Turning one-time buyers into loyal customers is a science. Well, not exactly, but you need to grasp certain strategies that make customers come back for more.
Customer loyalty goes well beyond a strong product. According to Khoros's Brand Confidence Guide: Customer Advocacy Through Brand Communities, for 80% of consumers, a great product is enough to become loyal to a brand. However, dependable discounts (53%), a custom rewards program (39%), opportunities to provide customer feedback, and the company taking action (27%) also play a role in customer loyalty.
As the customer journey doesn't end after the purchase, brands need to maintain the same (if not higher) level of service they provided before it. This includes communication, support, and feedback. When it comes to communication, brands need to be where their customers are. For example, 42% of Gen Z consumers use Instagram to connect with brands, compared to 33% of non-Gen Z consumers. Notably, 63% of Gen X prefer to communicate on Facebook.
Turning customers into fans
The most common dealbreakers for customers are price increases (62%), poor customer service (42%), and lack of good deals/offers (26%), to name a few.
Let's look at poor customer service. Offering support to existing customers is one step to building loyalty. Through brand-owned online communities, businesses provide customers with additional resources and answers to any potential answers they may have. Regardless of their preferred communication channel, they can count on the brand's online community for help.
In an online community, people can share interests, and the brand can engage with them on a more personal level. At the same time, customers can offer feedback and see their ideas being heard.
According to the report, Gen Z and millennials find feedback more important than other generations, as 35% of them state having opportunities to provide customer feedback, and the company taking action on that feedback increases their brand loyalty.
If a brand is not able to provide answers in due time, other customers in online communities can do so, enhancing the feeling of collectiveness. Community members can even suggest improvements on products and services to help companies better serve customers.
When customers know they can rely on such an option, it significantly increases their loyalty to a brand.
Why brand-owned communities?
The report reveals that 84% of respondents have reached out to online brand communities for customer service and support or to identify answers to questions and helpful resources.
Brand-owned online communities allow companies to build an actively engaged following, which contributes to higher conversions and lower churn. These communities become a place for like-minded consumers where they can engage with each other and the brand, making them the brand's own engagement platform.
The brand guides the user experience and brand presentation, kickstarts conversations and valuable user-generated content, and recognizes, thanks, and supports its users and advocates.

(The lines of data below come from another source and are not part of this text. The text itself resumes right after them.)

Computed values

PdPtFe2 in P4/mmm, #123, (110) surface plane, 9.5 Å thick
functional: HISS
remark: doubtful: it includes the strain energy of another functional's geometry
specific surface energy: 1.6 J/m2

ZnAgAu2 in P4/mmm, #123, (110) surface plane, 4.2 Å thick
functional: BEEF-vdW
remark: doubtful: it includes the strain energy of another functional's geometry
specific surface energy: 0.7 J/m2

WTi4Ge3 in I4/mcm, #140, (101) surface plane, 11.3 Å thick
functional: PET-OMAD-S (machine-learned potential)
specific surface energy: 2.0 J/m2

RhKSe2 in P-3m1, #164, (10-10) surface plane, 13.2 Å thick
functional: optB88-vdW
remark: doubtful: it includes the strain energy of another functional's geometry
specific surface energy: 0.7 J/m2

ZrSnO4 in I-4m2, (100) surface, 7.9 Å film
functional: rigid-ion Morse (force field)
specific surface energy: 1.9 J/m2

CdCs2GeTe4 in I-42m, #121, (100) surface plane, 18.0 Å thick
functional: HISS+SOC
remark: doubtful: it includes the strain energy of another functional's geometry
specific surface energy: 0.2 J/m2

Al2NiY in Cmmm, #65, (100) surface plane, 8.3 Å thick
functional: GGA-PBEsol
specific surface energy: 1.6 J/m2

strontium in Im-3m, #229, (111) surface plane, 10.8 Å thick
functional: r²SCAN
specific surface energy: 0.5 J/m2

InAuZr in P63mc, #186, (11-20) surface plane, 6.9 Å thick
functional: GGA-PBEsol
specific surface energy: 1.6 J/m2

GaRh2Mn in Fm-3m, #225, (110) surface plane, 4.2 Å thick
functional: PET-OMat-S (machine-learned potential)
specific surface energy: 1.8 J/m2

ordered Ta0.5Nb0.5Co in P21/m, #11, (010) surface plane, 3.9 Å thick
functional: vdW-DF2
remark: doubtful: it includes the strain energy of another functional's geometry
specific surface energy: 2.2 J/m2

Sn2Si3C2Ge3 in I-4m2, (100) surface, 3.7 Å film
functional: HSE
remark: doubtful: it includes the strain energy of another functional's geometry
specific surface energy: 0.8 J/m2

Al2Co3Mo in P4/mmm, #123, (101) surface plane, 5.2 Å thick
functional: BLYP
remark: doubtful: it includes the strain energy of another functional's geometry
specific surface energy: 2.2 J/m2

InHBr in C2/m, #12, (001) surface plane, 4.5 Å thick
functional: rev-vdW-DF2
specific surface energy: 0.1 J/m2

Ru in R-3m, (0001) surface, 10.7 Å film
functional: WC
remark: doubtful: it includes the strain energy of another functional's geometry
specific surface energy: 2.8 J/m2

KTaO3 in R-3, (11-20) surface, 8.1 Å film
functional: r²SCAN+rVV10
specific surface energy: 0.8 J/m2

Calculated properties

Formula & Space group & Case & Functional & Distance from the Ru atom to its nearest neighbour, Al (charge +2) [Å] & Distance from the Ru atom to its nearest neighbour, Al (charge +1) [Å] & Distance from the Ru atom to its nearest neighbour, Al (charge 0) [Å] & Distance from the Ru atom to its nearest neighbour, P (charge -2) [Å] \\
\hline
zincblende aluminum phosphide & F$\bar{4}$3m, cubic & interstitial ruthenium & HSE06 & 2.53 & 2.49 & 2.47 & 2.47 \\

First-principles data

- LaScF6 in Fm-3m: r²SCAN calculated energy band gap 7.66 eV
- ScAlPAs in R3m, rhombohedral, -1% isotropic strain within the (11-20) plane: B1WC calculated energy band gap 1.68 eV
DFT results

DFT-r2SCAN gives scandium beryllium carbide (Sc2Be4C5) (P-3m1, no. 164) (non-spin-polarized) a mean atomic volume of 9.5 Å3/atom.
r2SCAN+U gives alpha-VO(SO4) a mean atomic volume of 11.3 Å3/atom. Measurements on it find a volume of 11.48 Å³/atom (diffraction).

Task: estimate the PBEsol result for Ba$_4$SbBr$_5$(110) surface (C2/m, No. 12) (19.0 Å film).
Answer: electron affinity 2.54 eV

Task: estimate the BEEF-vdW result for InGaB$_2$As$_4$(010) surface (P1, No. 1) (5.5 Å film).
Answer: electron affinity 5.24 eV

{"formula": "GdGaWO6", "sg": "P21", "xc": "r²SCAN", "E_form [eV per atom]": -2.70}
{"formula": "NaAsSeS", "sg": "Pm", "xc": "HSE", "calculated lowest direct bandgap [eV]": 0.73}
{"formula": "Na2NiPdF6", "sg": "I4/m", "xc": "GGA-PBE", "magnetic moment [μB/atom]": 0.00}
{"formula": "Co3Ni4H3", "sg": "R3", "xc": "r²SCAN", "V/N [Å3/atom]": 8.1}
{"formula": "Sr2NI", "sg": "R-3m", "xc": "HSE", "calculated lowest direct bandgap [eV]": 2.91, "ρ [g/cc]": 4.87, "E_hull (compound itself excluded from the hull) [meV per atom]": -54}
{"formula": "V2SBrCl", "sg": "P-3m1", "xc": "r2SCAN+rVV10", "magnetic moment [μB/atom]": 0.00}
{"formula": "TiVMo2", "sg": "F-43m", "xc": "GGA-PBE", "calculated bandgap energy [eV]": 0.00}
{"formula": "HfCoH6", "sg": "F-43m", "xc": "PBEsol, harmonic", "minimum PBEsol ω_opt at Γ (< 0 if imaginary) [cm^-1]": 204, "GGA-PBEsol frequency of the top Gamma-point phonon excluding the LO shift [cm^-1]": 1749, "lowest phonon frequency at cell-doubling q-points (PBEsol, negative if imaginary) [cm^-1]": 79, "PBEsol frequency of the most unstable phonon mode (negative, or 0 if no mode is unstable) [cm^-1]": 0, "highest phonon frequency calculated with PBEsol [cm^-1]": 1749, "average phonon wavenumber in GGA-PBEsol [cm^-1]": 876}
{"formula": "TiTa8Te", "sg": "P4/nmm", "case": "compare: mixture", "xc": "LDA against the same mixture", "LDA energy relative to the mixture of competing phases [meV per atom]": 4}
{"formula": "TiMo2B6", "sg": "R-3m", "xc": "r²SCAN", "E_form [eV per atom]": -0.67}
{"formula": "MgBeAl2", "sg": "Cmcm", "xc": "r²SCAN", "rigidity modulus [GPa]": 46, "Young modulus [GPa]": 116}
{"formula": "Ce2UO6", "sg": "Immm", "xc": "r2SCAN+U", "remark": "the magnetic order is undecided", "magnetic moment [μB/atom]": 0.22}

Calculated properties

At the PBE0-D3(BJ)//ωB97X-D3(BJ) level, the gas-phase dissociative electron attachment e⁻ + Ge(NHMe)4 → Ge(NHMe)3⁻ + NHMe (remark: not checked against measurements) shows a thermodynamic energy threshold E_thr at 0 K of 1.76 eV.

At the PBE0-D3(BJ)//ωB97X-D3(BJ) level, the gas-phase dissociative ionization e⁻ + GaH2(OEt) → GaH(OEt)⁺ + H + 2 e⁻ (remark: not checked against measurements) shows a thermodynamic energy threshold E_thr at 0 K of 10.14 eV.

At the ωB97M-V//ωB97X-D3(BJ) level, the gas-phase dissociative electron attachment e⁻ + SiH2(NEtMe) → SiH2 + NEtMe⁻ (remark: not checked against measurements) shows a thermodynamic energy threshold E_thr at 0 K of 2.25 eV.

According to CCSD(T)//ωB97X-D3(BJ), the gas-phase ion-pair formation e⁻ + As(OMe)2 → As(OMe)⁻ + OCH3⁺ (rearranged) + e⁻ (remark: not checked against measurements) has a thermodynamic energy threshold E_thr at 0 K of 9.33 eV.

At the CCSD(T)//ωB97X-D3(BJ) level, the gas-phase ion-pair formation e⁻ + Hf(MeCp) → Hf⁺ + MeCp⁻ + e⁻ (remark: not checked against measurements; spin-contaminated; an atom's spin-orbit lowering may be too small) shows a thermodynamic energy threshold E_thr at 0 K of 9.12 eV.

At the r2SCAN-D4//ωB97X-D3(BJ) level, the Mo(CO)2⁻ + C6H6⁺ ion-pair channel of gas-phase Mo(C6H6)(CO)2 under electron impact (remark: not checked against measurements) shows a thermodynamic energy threshold E_thr at 0 K of 10.46 eV.

At the PBE0-D3(BJ)//ωB97X-D3(BJ) level, gas-phase negative ion formation via e⁻ + C2F3I → CF2CI⁻ + F (parent molecule: trifluoroiodoethylene) (remark: not checked against measurements) shows a thermodynamic energy threshold E_thr at 0 K of 2.39 eV.

According to r2SCAN-D4//ωB97X-D3(BJ), the gas-phase ion-pair formation e⁻ + AlH2(NHtBu) → AlH(NHtBu)⁺ + H⁻ + e⁻ (remark: not checked against measurements) has a thermodynamic energy threshold E_thr at 0 K of 9.05 eV.

At the ωB97M-V//ωB97X-D3(BJ) level, the gas-phase dissociative electron attachment e⁻ + hfac → CF3CCHC(O)CF3 + O⁻ (parent molecule: the neutral radical of the hexafluoroacetylacetonato ligand) (remark: not checked against measurements) shows a thermodynamic energy threshold E_thr at 0 K of 3.96 eV.

According to ωB97M-V//ωB97X-D3(BJ), the gas-phase dissociative ionization e⁻ + Ru(EtCp)Et(CO)2 → RuEt(CO)2⁺ + EtCp + 2 e⁻ (remark: not checked against measurements) has a thermodynamic energy threshold E_thr at 0 K of 10.73 eV.

According to r2SCAN-D4//ωB97X-D3(BJ), the gas-phase dissociative electron attachment e⁻ + MoO2MeCl → MoO2Cl⁻ + CH3 (remark: not checked against measurements; a ground state's spin is unsure) has a thermodynamic energy threshold E_thr at 0 K of 0.58 eV.

At the r2SCAN-D4//ωB97X-D3(BJ) level, the appearance of F⁺ from gaseous RuHF2 under electron impact (co-products: RuHF + 2 e⁻) (remark: not checked against measurements; a ground state's spin is unsure) shows a thermodynamic energy threshold E_thr at 0 K of 22.58 eV.

According to B2GP-PLYP-D3(BJ)//ωB97X-D3(BJ), the gas-phase dissociative ionization e⁻ + SiH(NH2) → Si(NH2) + H⁺ + 2 e⁻ (remark: not checked against measurements) has a thermodynamic energy threshold E_thr at 0 K of 16.69 eV.

At the ωB97M-V//ωB97X-D3(BJ) level, the gas-phase dissociative ionization e⁻ + SnHMe → SnH⁺ + CH3 + 2 e⁻ (remark: not checked against measurements) shows a thermodynamic energy threshold E_thr at 0 K of 9.58 eV.

At the r2SCAN-D4//ωB97X-D3(BJ) level, the Cl⁻ + RuCl⁺ ion-pair channel of gas-phase RuCl2 under electron impact (remark: not checked against measurements) shows a thermodynamic energy threshold E_thr at 0 K of 8.70 eV.

At the B2GP-PLYP-D3(BJ)//ωB97X-D3(BJ) level, the gas-phase ion-pair formation e⁻ + SiH3(Me-amd) → SiH2(Me-amd)⁺ + H⁻ + e⁻ (Me-amd: N,N'-dimethylacetamidinato) (remark: not checked against measurements) shows a thermodynamic energy threshold E_thr at 0 K of 7.61 eV.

"A brand-owned online community lets you own your content and customer experience without being at the mercy of third-party algorithms designed to generate revenue for the social networks. Many apps are starting to add engagement features to docs and courses in an attempt to increase interactivity. This type of engagement helps convert some users from newbies to brand loyalists, but it can’t act alone. Brands often overlook leveraging external resources by tapping into the passion and energy of people with expertise to share. Combine structured knowledge from the brand with more nuanced solutions and best practices from expert users to create a living knowledge base. This is the key to long-term success of a self-service program at scale," says Nick Hill, VP Product, Communities at Khoros.